Muzzleloader or cartridge: where the line falls
The Sharps raises an obvious question: if it burns black powder, why is it not a muzzleloader? A muzzleloader is charged from the front of the barrel, with loose powder poured down the bore and a projectile rammed down on top of it; the Kentucky and Hawken rifles are both muzzleloaders. A black-powder cartridge rifle, or BPCR, loads a complete cartridge from the breech, as the Sharps does. Both are black-powder rifles; only the muzzleloaders are loaded the old way.
| Rifle | Era of use | Loading | Ignition | Typical caliber | Built for |
|---|---|---|---|---|---|
| Kentucky long rifle | 1700s–mid 1800s | Muzzle | Flint, later percussion | .32–.45 | Eastern woodland game |
| Hawken plains rifle | c. 1825–1860s | Muzzle | Flint, then percussion (after c. 1835) | .50–.54 (up to ~.68) | Plains & mountain big game |
| Sharps | 1850s–1880s | Breech (cartridge) | Percussion cap, then cartridge primer | .45–.50 class | Buffalo hunting, long-range target |
That distinction also explains the two kinds of projectile in use. The traditional muzzleloader load is the patched round ball: a spherical lead ball wrapped in a greased cloth patch that grips the rifling and seals the bore. The elongated conical bullet came later. The famous MiniƩ ball, developed around 1847 to 1849, came into its own in the Crimean and American Civil Wars, which places it in the closing decades of the muzzleloading era rather than its frontier prime.
Black powder, by the grade
Whichever rifle burns it, black powder is graded by grain size, and the grades carry through every type on this page. They run from coarse to fine: Fg, FFg, FFFg, and FFFFg. The coarser grades suit the larger bores: Fg for the biggest rifles and shotguns, FFg for medium and small bore, while the finer FFFg serves small-bore rifles and pistols and the very fine FFFFg is reserved for priming the pan of a flintlock.
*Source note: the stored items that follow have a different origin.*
According to LDA, a freestanding sheet of Hf4S3TeSe4 (remark: doubtful: it includes the strain energy of another functional's geometry) has a mixing enthalpy ΔH_mix with respect to Hf4S3Se5 and Hf4S3Te5 in the same 2D structure of 1.572 meV per atom.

DFT results

According to binary-encounter-Bethe (BEB) theory on Hartree-Fock orbitals with an ωB97M-V threshold, gaseous Mo(NtBu)2Me2 (name: bis(tert-butylimido)dimethylmolybdenum) (remark: not checked against measurements; Hartree-Fock's electronic state may differ from DFT's) has a total electron-impact ionization cross section at 70 eV of 35.1 Å², a total electron-impact ionization cross section at 100 eV of 34.3 Å², a total electron-impact ionization cross section at 200 eV of 27.4 Å², a total electron-impact ionization cross section at 500 eV of 16.1 Å² and a total electron-impact ionization cross section at 1000 eV of 9.77 Å².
compound & space group & case & method & result \\
\hline
rhombohedral Ag$_{4}$AsF & R$\bar{3}$m & - & rSCAN & DOS near E$_{F}$ (about ±0.2 eV) 0.159 states/eV per atom \\
ZrSe$_{2}$ (zirconium(IV) selenide) & - & nanosheet & GGA-PBEsol & ionization potential (IP) 5.53 eV \\
monoclinic GaInAs$_{2}$ & Cm & Cm site ordering, fraction of unlike pairs = 61% & GGA-PBE & atomic volume 26.6 Å³/atom \\
orthorhombic CuFeRe$_{2}$ & Pmm2 & - & GGA-PBEsol & magnetization M 0.35 μB per atom \\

Computed values

a single Ir adatom at an A step (with a square microfacet), with Mn in every second site of its edge, of Ir(111) / transition-state theory on RPBE with PBEsol's prefactor (remark: the same calculation in r2SCAN+rVV10 missed its lab check on barriers; the adatom is metastable, as it's lower once it enters or rearranges the surface; the added element's arrangement is assumed) / per-path rate constant for interlayer hopping down the step at 25 °C: 0.029 s⁻¹ / per-path rate constant for interlayer hopping down the step at 100 °C: 18 s⁻¹ / per-path rate constant for interlayer hopping down the step at 250 °C: 28000 s⁻¹ / per-path rate constant for interlayer hopping down the step at 400 °C: 1.6e+06 s⁻¹
a single Ru adatom at an A step (with a square microfacet), with Ta in every third site of its edge, of Ru(0001) / transition-state theory on PBEsol (remark: the same calculation in r2SCAN+rVV10 missed its lab check on barriers; the added element's arrangement is assumed) / per-path rate constant for interlayer hopping down the step at 25 °C: 4.3e-08 s⁻¹ / per-path rate constant for interlayer hopping down the step at 100 °C: 0.00043 s⁻¹ / per-path rate constant for interlayer hopping down the step at 250 °C: 16 s⁻¹ / per-path rate constant for interlayer hopping down the step at 400 °C: 5300 s⁻¹
stepped Cu(100) with a single Cu adatom and a close-packed step having W at every second edge position / transition-state theory on RPBE with PBEsol's prefactor (remark: the same calculation in r2SCAN+rVV10 missed its lab check on barriers; the added element's arrangement is assumed) / per-path rate constant for interlayer hopping down the step at 25 °C: 40000 s⁻¹ / per-path rate constant for interlayer hopping down the step at 100 °C: 1.6e+06 s⁻¹ / per-path rate constant for interlayer hopping down the step at 250 °C: 1.1e+08 s⁻¹ / per-path rate constant for interlayer hopping down the step at 400 °C: 1.1e+09 s⁻¹
single Rh adatom at a B-type step on Rh(111) with Zn in every other edge site / transition-state theory on RPBE with PBEsol's prefactor (remark: the same calculation in r2SCAN+rVV10 missed its lab check on barriers; the adatom is metastable, as it's lower once it enters or rearranges the surface; the added element's arrangement is assumed) / per-path rate constant for interlayer hopping down the step at 25 °C: 0.030 s⁻¹ / per-path rate constant for interlayer hopping down the step at 100 °C: 18 s⁻¹ / per-path rate constant for interlayer hopping down the step at 250 °C: 25000 s⁻¹ / per-path rate constant for interlayer hopping down the step at 400 °C: 1.4e+06 s⁻¹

Calculated properties

When LuSc3Mo4C8 (space group P-3m1) is calculated with linear response in r2SCAN, the λ_e-ph is 1.85.
We ran linear response in PBEsol on Sc2Mg2O (space group Fd-3m) and found that its λ_e-ph is 0.17.
We ran linear response in r2SCAN on Ta2V3Ge (space group R-3m) and found that its λ_e-ph is 0.68.
When Ca4ZnSi7 (space group P-6m2) is calculated with linear response in PBEsol, the λ_e-ph is 0.79.
We ran linear response in r2SCAN on NiCu3Be4 (space group Im-3m) (spin-orbit: if heavy) and found that its λ_e-ph is 0.35.
When La6YCd (space group R32) is calculated with linear response in PBEsol (remark: relaxed again into space group Fm-3m), the λ_e-ph is 1.07.
When MgAl4 (space group P-3m1) (spin-orbit: if heavy) is calculated with linear response in r2SCAN, the λ_e-ph is 0.44.
When antiperovskite Sc3InB (spin-orbit: if heavy) is calculated with linear response in r2SCAN, the λ_e-ph is 0.61.
We ran linear response in r2SCAN on Y2Sc2Zr2BeB11 (space group P-6m2) (spin-orbit: if heavy) and found that its λ_e-ph is 0.39.
We ran linear response in r2SCAN on Li3Pd2H7 (space group I4/mmm) (spin-orbit: if heavy) and found that its λ_e-ph is 0.42.
We ran linear response in r2SCAN on ScSe (space group P63/mmc) and found that its λ_e-ph is 0.34.
When NbRuSn (space group F-43m) is calculated with linear response in r2SCAN, the λ_e-ph is 1.57.
When Ti3Al2O (space group P4132) is calculated with linear response in r2SCAN, the λ_e-ph is 0.33.
We ran linear response in r2SCAN on ZrTiN2 (space group R-3m) (spin-orbit: if heavy) and found that its λ_e-ph is 0.81.
When BaMgZn4 (space group P6/mmm) (spin-orbit: if heavy) is calculated with linear response in r2SCAN, the λ_e-ph is 0.45.
We ran linear response in r2SCAN on ZnGa7 (space group Pm) (spin-orbit: if heavy) and found that its λ_e-ph is 0.40.
We ran linear response in r2SCAN on LiTiAlB6 (space group P6mm) (spin-orbit: if heavy) and found that its λ_e-ph is 0.45.
We ran linear response in r2SCAN on ZrNb2C3 (space group Immm) and found that its λ_e-ph is 0.75.
When C14 Laves phase ScTc2 (space group P63/mmc) is calculated with linear response in PBEsol, the λ_e-ph is 1.41.
When Nb2MoGe2 (space group P4/mbm) is calculated with linear response in r2SCAN, the λ_e-ph is 0.73.
We ran linear response in r2SCAN on Li2Nb5Pd (space group P4/nmm) (spin-orbit: if heavy) and found that its λ_e-ph is 0.99.
When Zr2Nb2Zn (space group I4/mmm) (spin-orbit: if heavy) is calculated with linear response in r2SCAN, the λ_e-ph is 0.97.
We ran linear response in r2SCAN on V3BN (space group Pnma) and found that its λ_e-ph is 0.45.
When ThRuAsO (space group P4/nmm) is calculated with linear response in PBEsol, the λ_e-ph is 0.94.
We ran linear response in r2SCAN on Zr8Tc (space group R-3) (spin-orbit: if heavy) and found that its λ_e-ph is 1.68.
We ran linear response in r2SCAN on ScHf3N4 (space group Pm-3m) and found that its λ_e-ph is 0.61.
We ran linear response in r2SCAN on Sc3Zr5N8 (space group R-3m) and found that its λ_e-ph is 0.65.
We ran linear response in r2SCAN on Ba3Nb4O12 (space group Im-3m) (spin-orbit: if heavy) and found that its λ_e-ph is 0.23.
When NaLi2C12 (space group P6/mmm) (spin-orbit: if heavy) is calculated with linear response in r2SCAN, the λ_e-ph is 0.37.
When ScMoC2 (space group P63/mmc) is calculated with linear response in PBEsol, the λ_e-ph is 1.81.
We ran linear response in r2SCAN on CaZn10In (space group I41/amd) and found that its λ_e-ph is 0.31.
When Zr4Nb4Ni (space group Cmc21) is calculated with linear response in r2SCAN, the λ_e-ph is 1.06.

Cd₄SeTe₃ [P3m1], (0001) plane strained biaxially by -2% by DFT-PBE → volume 34.2 Å³/atom
Au₆CSi₂ [P-62m] by PET-OMat-S (machine-learned potential) → volume 17.4 Å³/atom
In₆Se₇ [P2₁/m], at a pressure of 3 GPa by DFT-PBEsol → volume 23.7 Å³/atom [measured: In6Se7 (P21) at ambient pressure: volume = 25.55 Å³/atom (diffraction)]
Ti₂InN [P6₃/mmc], [11-20] axis strained uniaxially by -0.75% by DFT-r2SCAN → volume 14.3 Å³/atom
NaLiNb2O6 [R3] by DFT-PBEsol → volume 11.3 Å³/atom
2H-tungsten(IV) selenide [P6₃/mmc] by GFN1-xTB (tight binding) → volume 18.9 Å³/atom [measured: volume = 20.15 Å³/atom (diffraction)]
Cs₃YBr₆ [Fm-3m], at a pressure of 6 GPa by DFT-PBEsol → volume 35.6 Å³/atom
Cd₂Sn₂S₃Te [Pmmm], at a pressure of 4 GPa by SevenNet-l3i5 (machine-learned potential) → volume 23.1 Å³/atom
In2SeS [R3m] by PET-OMat-S+D3(BJ) (machine-learned potential) → volume 27.7 Å³/atom
melilite-type Ba₂CoSi₂O₇, AFM, alternating (100) planes by DFT-PBEsol → volume 15.2 Å³/atom [measured: Ba2CoSi2O7 (P-421m): volume = 14.85 Å³/atom (293 K, diffraction)]
TaZrC₂ [R-3m] by DFT-PBE → volume 12.0 Å³/atom
VMoCo₂Si₂ [P-4m2] by SevenNet-l3i5 (machine-learned potential) → volume 13.8 Å³/atom
Ga₃NAs₂ [P3m1] by DFT-PBE → volume 19.6 Å³/atom
ZrNbAg₂ [Amm2] by DFT-PBE → volume 18.9 Å³/atom
PdPtTe₂ [Pmmm], [001] axis strained uniaxially by +3% by DFT-PBEsol → volume 26.4 Å³/atom
MnFePtNi₉ [Amm2], [100] axis strained uniaxially by +4.5% by PET-OMat-S (machine-learned potential) → volume 11.7 Å³/atom
ScGaO3 [P63cm] by DFT-r2SCAN → volume 10.9 Å³/atom
NaLi₃Ta₂Nb₂O₁₂ [Cm], (001) plane strained biaxially by +3% by CHGNet 0.3.0+D3(BJ) (machine-learned potential) → volume 15.4 Å³/atom
Au4InBi [P-6m2] by DFT-PBEsol → volume 20.1 Å³/atom
zinc-blende ScN [F-43m], at 4.5 GPa by DFT-PBE → volume 14.2 Å³/atom [measured: ScN (Fm-3m) at ambient pressure: volume = 11.46 Å³/atom (diffraction)]
PbSiCSn [P3m1] by rev-vdW-DF2 → volume 22.6 Å³/atom
SnSi₂Ge₃ [Imm2] by optB88-vdW → volume 24.5 Å³/atom
Ag₂In₃ [C2/m] by DFT-r2SCAN → volume 21.8 Å³/atom
Al₅InSb₆ [P31m], (0001) plane strained biaxially by -1% by DFT-PBE → volume 30.8 Å³/atom
Ni₄In₇Sb [R3m] by SevenNet-0 (machine-learned potential) → volume 20.0 Å³/atom
CdZnSeTe [R3m] by DFT-PBE → volume 29.6 Å³/atom
B₄NP₂As [Amm2] by AM05 → volume 10.6 Å³/atom
strontium lanthanum gallate [I4mm], (110) plane strained biaxially by -1.5% by vdW-DF-cx → volume 13.1 Å³/atom
Ba₂TiSnO₆ [Amm2], [100] axis strained uniaxially by +0.8% by DFT-PBEsol → volume 13.5 Å³/atom
NdGaGe [P-6m2] by MACE-MPA-0 (machine-learned potential) (remark: not the ground state) → volume 22.2 Å³/atom
BaCaGa4 [Pmmm] by MACE-MPA-0 (machine-learned potential) → volume 26.3 Å³/atom
GeSn₄S₂Te₃ [I4mm], at a pressure of 1 GPa by PET-OMAD-S (machine-learned potential) → volume 26.7 Å³/atom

Simulation summary

Calculations on an As substitutional on Ge (As_Ge) (next to 1 Si and 3 Sn) in Sn7Ge2Si5 (#160) (substituted fraction x = 1/6) with PET-OMat-S (machine-learned potential) yield an energy of substitution of 0.07 eV. With DFT (PBEsol), we obtain for Al substituting for Sn (site 2 of 2) in SnSi3 (P3m1) (1 in 8) an energy of substitution of -0.06 eV.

Simulation summary

Task: estimate the r2SCAN+rVV10 result for cubic FeTe2(210) (Pa-3, cubic).
Answer: surface energy per unit area 0.51 J m⁻²

Task: estimate the r²SCAN result for tetragonal MgPb4S4Se (I4/m, tetragonal).
Answer: K0 50 GPa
LiMgPdSn-type TiFeCoSn (110) surface, 6.3 Å film; MACE-MPA-0 (machine-learned potential); specific surface energy 1.77 J m⁻²
YSc8 (110) surface [I4/mmm, no. 139], 6.9 Å film; PET-OMat-S (machine-learned potential); specific surface energy 1.02 J m⁻²
Ag7Cu (100) surface [Cmmm, no. 65], 11.7 Å film; HSE06 (remark: doubtful: it includes the strain energy of another functional's geometry); specific surface energy 0.93 J m⁻²
Ti2Ni3Cu (11-20) surface [P-3m1, no. 164], 8.3 Å film; PET-OMat-S (machine-learned potential); specific surface energy 1.79 J m⁻²
Ir4Rh4Ni (110) surface [I4/mmm, no. 139], 11.3 Å film; LDA (remark: doubtful: it includes the strain energy of another functional's geometry); specific surface energy 3.35 J m⁻²
Sc4AgZn (101) surface [P4/mmm, no. 123], 9.4 Å film; WC (remark: doubtful: it includes the strain energy of another functional's geometry); specific surface energy 1.67 J m⁻²
Co5Pd2 (100) surface [C2/m, no. 12], 8.4 Å film; r2SCAN; specific surface energy 2.10 J m⁻²
TiMnPtAl (110) surface [F-43m, no. 216], 8.5 Å film; PBEsol; specific surface energy 2.28 J m⁻²
Pt2PdTe6 (10-10) surface [P-31m, no. 162], 12.1 Å film; r2SCAN; specific surface energy 0.78 J m⁻²
Fe2CoPd3 (101) surface [P4/mmm, no. 123], 10.3 Å film; PBEsol; specific surface energy 2.24 J m⁻²
Pb7S5Se2 (010) surface [P-1, no. 2], 8.5 Å film; PBEsol; specific surface energy 0.48 J m⁻²
MoIr5Al4 (101) surface [P4/mmm, no. 123], 8.6 Å film; r2SCAN; specific surface energy 2.93 J m⁻²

With HSE06 hybrid DFT, we obtain for P on Si's site next to a vacancy of O in α-quartz SiO2 (space group P3221) (net spin 1 μB at charge 0 and 0 μB at charge -1, in a metastable form at charge -1) a (0/-) acceptor level above the valence band of 6.13 eV and a (0/-) acceptor level below the conduction band of 1.69 eV.
Calculations on a neutral C atom on N's site in clean AlN(10-10) surface (1.23 nm² cell) with RPBE//r2SCAN+rVV10 (remark: r2SCAN+rVV10 missed its lab check) yield a surface segregation energy referenced to layer 6, negative if favored of -0.65 eV, a ΔE_seg(L6→L2), negative for favourable segregation of -0.49 eV, an E_seg (layer 6 → layer 3), negative if favorable of -0.15 eV and a ΔE_seg (L6 → L4), <0 favourable of -0.10 eV.
Calculations on the N-terminated rock-salt TiN(111) / Al-terminated θ-CuAl2(110) junction (listed from the bottom up, matched at 19:7 surface cells, strained by up to 1.4%, each crystal's close-packed rows turned from the last one's by 10°) with LAK + Landauer transport (remark: the same calculation in r2SCAN missed its lab check on sharp joins of pure metals; an idealized interface; may not be converged; a layer is distorted or partly rebuilt; a lower structure may exist) yield an area-specific resistance of 3.96 fΩ m², an average reflection probability for electrons incident from the lower TiN of 84.5 %, a mean electron reflection probability for incidence from the upper CuAl₂ of 77.1 % and a Landauer conductance per unit cross-sectional area of 0.2040 ×10¹⁵ S/m².
Calculations on antisite Ni on the Si sublattice in NiSi (space group Pnma) with r2SCAN + defect scattering theory (remark: not checked against measurements) yield a direction-averaged residual resistivity per atomic percent in the dilute limit of 10.5 μΩ cm per at.%, a specific residual resistivity along the a axis (dilute limit) of 7.71 μΩ cm per at.%, a b-axis residual resistivity per atomic percent in the dilute limit of 10.7 μΩ cm per at.% and a specific residual resistivity along the c axis (dilute limit) of 13.2 μΩ cm per at.%.
With r2SCAN meta-GGA, we obtain for P on Si's site next to interstitial H in beta-Si3N4 (space group P63/m) (charge 0, Cs symmetry, atom: the defect's H, with 1 N as neighbours) an Einstein frequency along the stiffest axis (all other atoms fixed) of 3533 1/cm, an Einstein wavenumber along the intermediate principal axis (all other atoms fixed) of 1026 1/cm and an Einstein wavenumber along the softest principal axis (all other atoms fixed) of 367 1/cm.
Calculations on vacancies created by randomly removing Ta atoms in TaN (space group P-6m2) (11.8 per 100 lattice sites, or 24% of the Ta sites) with LDA on PBEsol geometries (remark: a cell changed shape, which a film might not allow) yield a density of states at the Fermi level of 0.27 states/(eV atom).
Calculations on an isolated neutral Co–Ag atom pair (lowest electronic state found, spin-unrestricted) with scalar-relativistic Hartree-Fock (remark: unlike r2SCAN's) yield a 2M_S at R = 1.1 Å of 4, a 2M_S at R = 1.2 Å of 4, a 2M_S at R = 1.3 Å of 4, a 2M_S at R = 1.4 Å of 4, a 2M_S at R = 1.5 Å of 4 and a 2M_S at R = 1.6 Å of 4.
With ωB97X-D3(BJ), we obtain for gaseous Si(NEt2)⁺ (singlet, cation of: (diethylamido)silicon) a zero-point vibrational energy (ZPVE) of 3.812 eV.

Computed values

When randomly placed Ge atoms on Si sites in TiSi2 (Fddd) (6.2 per 100 lattice sites, or 9% of the Si sites) is calculated with LDA on PBEsol geometries, the g(EF), electronic density of states per atom at the Fermi level is 0.39 states/(eV atom). We ran LDA on PBEsol geometries on amorphous-phase W36Si24N40 (melt-and-quench method) (remark: a learned potential made the glass) and found that its electronic DOS N(εF) per atom is 0.32 states/(eV atom).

Simulation summary

Within DFT (PBEsol), ordered Ba₃Si₀.₅Ge₀.₅O₅ [#121] (under biaxial strain of -1% in the (110) plane) is found to have an average electron effective mass of 0.51 m0.

BiO₈Si₂Ta [#119] was studied in DFT (PBE), where its average electron effective mass equals 1.26 m0.

Pb2HfTiS6 [Pmm2] (at 6 GPa) was studied in DFT (r2SCAN) (remark: doubtful), where its average electron effective mass equals 0.45 m0.

ordered Cd₀.₂₅Mg₀.₂₅Zn₀.₅Se [#111] (under biaxial strain of +2.4% in the (110) plane) was studied in DFT (PBE), where its average electron effective mass equals 0.10 m0.

ordered In₀.₅Al₀.₅N [#156] (-1.5% axial strain in the [0001] direction) was studied in DFT (r2SCAN), where its average electron effective mass equals 0.18 m0.

Within DFT (PBEsol), delafossite AgInO₂ (remark: doubtful: the gap is so narrow that the bands may be inverted) is found to have an average electron effective mass of 0.30 m0.

LiNO3 [R3m] was studied in r2SCAN+D3(BJ) (remark: doubtful), where its average electron effective mass equals 2.42 m0.

Within DFT (PBEsol), magnesium metagermanate [#12] (under biaxial strain of -2% in the (001) plane) is found to have an average electron effective mass of 0.34 m0.

ordered Ge₀.₅Si₀.₅O₂ [#20] was studied in DFT (PBE), where its average electron effective mass equals 0.63 m0.

Al₂B₂BaO₇ [#155] (+3% (0001) biaxial strain, out-of-plane dimension fixed) was studied in DFT (PBEsol), where its average electron effective mass equals 0.53 m0.

Within DFT (r2SCAN), As₂GeOSi [#9] is found to have an average electron effective mass of 0.36 m0.

Within DFT-LDA, demicheleite-(Cl) (bismuth thiochloride) [#62] (-3% axial strain in the [010] direction) is found to have an average electron effective mass of 0.86 m0.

Computed values

We ran PBEsol on a monoclinic Mo2W3Si10(100) slab (C2/m) (8.3 Å film) and found that its calculated electronic band gap is 0.0 eV. We ran GLLB-SC on the (100) surface of SiO2 (I41/amd) (3.5 Å film) and found that its calculated electronic band gap is 9.2 eV. When bulk SiO2 (phase not stated) is measured, the band gap is 9.0 eV (300 K).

HSE06 run on tetragonal BeAg₂SnSe₄ in I4̄, Bi_Se, 1 in 16 finished: calculated widest gap near the Fermi level = 0.624 eV, calculated gap between filled and empty levels = 0.624 eV, net spin moment of the cell = 1 μB, largest spin moment on one atom = 0.217 μB
HSE12s run on TiNbSi2As2 in P4mm finished: density of states within about 0.4 eV of the Fermi level = 0.244 states/eV per atom
PBEsol run on βII-dilithium manganese silicate, Fe_Mn, 1 in 4 finished: net spin moment of the cell = 19 μB, largest spin moment on one atom = 4.085 μB
BEEF-vdW run on Mg6InBi5 in P-1, (010) surface, 6.5 Å film (remark: doubtful: it includes the strain energy of another functional's geometry) finished: surface energy = 0.47 J/m²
* BiTeI (P3m1, no. 156): r2SCANh lattice constant a 4.386 Å, lattice constant c 7.244 Å; vs observed: a = 4.31, c = 6.83 Å (CdI2 type (C6))
* Mo2BC (Cmcm): RPBE bulk modulus 306 GPa
* TbPO4 (I41/amd, no. 141): revTPSS formation energy -3.06 eV/atom; vs observed: formation enthalpy = -1969 kJ/mol (powder, 298.15 K, oxide-melt solution calorimetry)
* GdAg2 intermetallic (I4/mmm, no. 139): DFT (PBEsol) formation energy -0.29 eV/atom
* cubic Rb2TeI6: B3LYP formation energy -0.83 eV/atom
* chromium boride CrB (Cmcm, no. 63): rVV10 net magnetic moment 0.00 μB/atom
* perovskite LaScO3: PBE0 calculated band gap 6.63 eV; vs observed: band gap = 6.0 eV (onset of optical conductivity)
* RbPSe6 (Pca21, no. 29): revTPSS volume 30.2 Å³/atom; vs observed: volume = 28.92 Å³/atom (293 K, diffraction)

rhombohedral SnNiCuAg (space group R3m, rhombohedral), at 10 GPa | MACE-MPA-0 (machine-learned potential) | cell volume per atom 14.5 A^3/atom
GaAlBi2 (space group P3m1), -3% uniaxial strain along [0001] | PBE | cell volume per atom 32.7 A^3/atom
hexagonal BiGaCr6 (space group P-6m2, hexagonal) | SevenNet-0 (machine-learned potential) | cell volume per atom 13.7 A^3/atom
rhombohedral aluminum carbide, biaxial ε∥ = -1.5%, (0001) plane | r²SCAN | cell volume per atom 11.1 A^3/atom [experiment: unstrained Al4C3 (R-3m): volume 11.42 Å³/atom (diffraction)]
rhombohedral ZrGe5N8 (space group R-3m, rhombohedral) | PET-OMat-S+D3(BJ) (machine-learned potential) | cell volume per atom 10.7 A^3/atom
rhombohedral Gd2SeP (space group R-3m, rhombohedral), biaxial ε∥ = +0.5%, (0001) plane | PET-OMat-S (machine-learned potential) | cell volume per atom 24.5 A^3/atom
orthorhombic ordered Sn0.5Ge0.5O2 (space group Pmn2_1, orthorhombic), biaxial ε∥ = +1%, (010) plane | rigid-ion Morse (force field) | cell volume per atom 10.8 A^3/atom
Cd3MnAs2I2 (space group P3m1), +1% uniaxial strain along [1-100] | MACE-MPA-0 (machine-learned potential) | cell volume per atom 35.4 A^3/atom
rhombohedral Ni3Co3Cu2 (space group R-3m, rhombohedral), at 10 GPa | EAM (force field) | cell volume per atom 10.6 A^3/atom
Au2SnS3 (space group Imm2) | PBE | cell volume per atom 25.0 A^3/atom
tetragonal FeTiSr2O6 (space group P4/mmm, tetragonal) | r²SCAN+rVV10 | cell volume per atom 11.5 A^3/atom
tetragonal PbCdS2 (space group P4/mmm, tetragonal) | PBEsol+D3(BJ) | cell volume per atom 21.8 A^3/atom
tetragonal Ni3PtCo3Fe (space group P-4m2, tetragonal) | PBEsol | cell volume per atom 11.2 A^3/atom
HfSnO4 (space group R-3m) | PBEsol | cell volume per atom 10.8 A^3/atom
trigonal ordered Mg0.5Zn0.5O (space group P3m1, trigonal), biaxial ε∥ = -2%, (0001) plane | LAK | cell volume per atom 11.8 A^3/atom
trigonal CrTlLiF6 (space group P-3, trigonal) | PBE+U | cell volume per atom 13.8 A^3/atom
monoclinic ordered Si0.5Ge2.5Sb4 (space group Pm, monoclinic) | PET-OMat-S (machine-learned potential) | cell volume per atom 33.9 A^3/atom
monoclinic Mg2SiGeN4 (space group Pc, monoclinic), biaxial ε∥ = -0.75%, (010) plane | PBEsol | cell volume per atom 11.1 A^3/atom
tetragonal MoHfN2 (space group P4/mmm, tetragonal) | PET-OMat-S (machine-learned potential) | cell volume per atom 11.0 A^3/atom
Sn5Ge (space group Cm), +1.2% biaxial strain in the (010) plane | GFN1-xTB (tight binding) | cell volume per atom 32.4 A^3/atom
half-Heusler LiMgBi (space group F-43m) | r²SCAN | cell volume per atom 26.0 A^3/atom
cubic ZnHF (space group F-43m, cubic) | PBE | cell volume per atom 10.2 A^3/atom
Rh (space group Fm-3m) | PBEsol | cell volume per atom 13.4 A^3/atom [experiment: volume 13.75 Å³/atom (diffraction)]
Zn2SSe (space group P3m1), +3% biaxial strain in the (11-20) plane | PBEsol | cell volume per atom 21.5 A^3/atom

Simulation summary

C$_{5}$H$_{11}$KO$_{8}$S (P2$_{1}$)
functional: r²SCAN+rVV10
bulk over shear modulus: 2.21
longitudinal sound speed: 4.56 km/s
transverse sound speed: 2.42 km/s
mean sound speed: 2.71 km/s
Debye temperature: 395 K
minimum lattice thermal conductivity: 1.3 W/(m K)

A black-powder rifle takes the grade matched to its bore, and the principle holds whether the rifle is a colonial long rifle or a plains Hawken.
Common questions
What is a black-powder rifle?
A black-powder rifle is any rifle that uses black powder as its propellant rather than modern smokeless powder. The term spans two types: muzzleloaders, which are loaded from the front of the barrel one shot at a time, and black-powder cartridge rifles, which load a self-contained metallic cartridge from the breech but still burn black powder. The Kentucky long rifle and the Hawken are muzzleloaders; the Sharps is a black-powder cartridge rifle.
What is the difference between a muzzleloader and a black-powder cartridge rifle?
A muzzleloader is charged from the front of the barrel: loose powder is poured down the bore, then a projectile is rammed down on top of it, one shot at a time. A black-powder cartridge rifle loads a complete, self-contained cartridge from the breech, at the rear of the barrel, and is far faster to reload. Both burn black powder, which is why both count as black-powder rifles. The Kentucky and Hawken rifles are muzzleloaders; the Sharps is a black-powder cartridge rifle.
Were Kentucky rifles flintlock or percussion?
Both, depending on the era. The early Kentucky long rifles, including most surviving examples from the Revolutionary period, were flintlocks. As percussion ignition spread through the first half of the nineteenth century, later long rifles were built as percussion caplocks or converted from flintlock, with percussion becoming predominant after about 1850.